“AI’s Black Boxes,” the lack of transparency or opaqueness for some artificial intelligence systems, concerns Dean Ball, board member of The Alexander Hamilton Institute for the Study of Western Civilization (AHI). It is important, Mr. Ball explains in his recent article at Hyperdimensional to be “realistic about how ‘explainable’ or ‘auditable’ AI systems will ever be.”
Mr. Ball is a former AHI undergraduate fellow, later a key staff member with the Hoover Institution, and now a research fellow specializing in artificial intelligence with the Mercatus Center at George Mason University. AI systems may never “be perfectly explainable,” he writes, “in a way that satisfies human rationality.” Because AI systems or “neural networks” arise like some things with which we are more familiar without being intentionally organized or designed by humans. They grow but are not planned. A philosophical term for such phenomena is “emergent orders.”

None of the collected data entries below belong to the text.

Computed values

- Co<sub>2</sub>AlSi<sub>2</sub> (P-3m1, #164), Ni<sub>Co</sub> center, 1 in 18: PBEsol DOS near E<sub>F</sub> (about ±0.4 eV) 0.306 states/eV per atom
- SrYNi<sub>2</sub>Ge<sub>4</sub> (C2, #5): PBEsol+DMFT largest long-lived d-shell local moment in the paramagnetic state 0.056 μ_B, max. instantaneous d moment 0.985 μ_B
- HfPd<sub>2</sub>Cu (I4/mmm, #139): SevenNet-0 (machine-learned potential) bulk elastic modulus 162 GPa
- TiS<sub>2</sub> (I4/m, #87): vdW-DF3-opt1 calculated widest gap in the density of states around E<sub>F</sub> 0.275 eV, calculated energy gap between occupied and unoccupied states 0.275 eV; vs measured: TiS2 (P-3m1): band gap 0.3 eV (give or take 0.1, an indirect gap, at an unstated temperature, by angle-resolved photoemission, on a nearly stoichiometric sample)
- ordered PtSe<sub>1.6</sub>Te<sub>0.4</sub> (P-3m1, #164), neutral V<sub>Se</sub> center (site 4 of 4), 45-atom cell, from the pure elements: vdW-DF3-opt2 (remark: doubtful: it includes the strain energy of another functional's geometry) formation energy 1.9 eV
- Ru<sub>2</sub>NiB<sub>2</sub> (P4/mbm, #127), neutral H<sub>i</sub> center, 40-atom cell: SG4 DOS near E<sub>F</sub> (about ±0.4 eV) 0.637 states/eV per atom
- Mg<sub>7</sub>Zn<sub>2</sub>Al<sub>2</sub> (C2/m, #12): PBEsol (remark: without LO-TO splitting) highest Γ-point phonon frequency 319 cm⁻¹
- Ti6MoCu (I4/mmm), (100) surface, 6.4 Å film: HSE06 (remark: doubtful: it includes the strain energy of another functional's geometry) surface formation energy 1.9 J m⁻²
- RuPt<sub>4</sub>Pd (P4/mmm, #123): PET-OMat-S (machine-learned potential) E<sub>f</sub> 0.0 eV per atom
- In<sub>5</sub>As<sub>3</sub>S<sub>3</sub> (Pm, #6), neutral V<sub>In</sub> center (next to 3 As and 1 S), 33-atom cell, from the pure elements: PBEsol formation energy 3.1 eV
- Y<sub>3</sub>MnAl<sub>3</sub>Ge<sub>2</sub> (P-62m, #189), (10-10) facet, 17.9 Å film: optB88-vdW (remark: not the ground state; doubtful: it includes the strain energy of another functional's geometry) surface formation energy 1.4 J m⁻²
- NaAgIn<sub>2</sub>Te<sub>4</sub> (I-4, #82), Cd<sub>Ag</sub> center, 1 in 4: HSE06 calculated widest gap in the density of states around E<sub>F</sub> 1.224 eV, calculated energy gap between occupied and unoccupied states 0.000 eV
- Cs<sub>2</sub>NH<sub>5</sub> (Cm, #8), (010) facet, 10.9 Å film: TASK ionisation energy 3.0 eV
- orthorhombic Sb<sub>2</sub>Se<sub>3</sub> (Pnma, #62), freestanding sheet, 2 layers: PET-MAD-S 1.6+D3(BJ) (machine-learned potential) cleaving energy 0.4 J m⁻²
- Ni<sub>2</sub>SiO<sub>4</sub> (Fd-3m, #227), Sn<sub>Ni</sub> center, 1 in 8: PBEsol cell spin magnetic moment 12.04 μ_B, highest spin magnetic moment among all atomic sites 1.504 μ_B
- Pb2SO4F2 (C2/c), (001) surface, 4.1 Å film: r2SCAN electron affinity χ 1.6 eV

These developments could have major implications for governmental AI policy: “Regulators’ desire for perfect, rational explainability may come into tension with the reality of emergent orders.”
Recalling his education at both Hamilton College and AHI more than ten years ago, Mr. Ball notes that he was acquainted with the idea of emergent orders by the work of Friedrich Hayek, largely in the context of free markets. “But almost immediately, I had the intuition that emergent orders described far more than just free market economies.”
Emergent orders are “computationally irreducible,” a concept used most notably in the work of the computer scientist Stephen Wolfram. Here’s how Wolfram describes it (emphasis added): ‘In traditional science it has usually been assumed that if one can succeed in finding definite underlying rules for a system … ultimately there will always be a fairly easy way to predict how the system will behave. ‘But now computational irreducibility leads to a much more fundamental problem … it implies that even if in principle one has all the information … to work out how some particular system will behave, it can still take an irreducible amount of computational work actually to do this.’”
The implications of Wolfram’s work are, remarks Mr. Ball, that we will make AI systems fairly predictable although not perfectly so.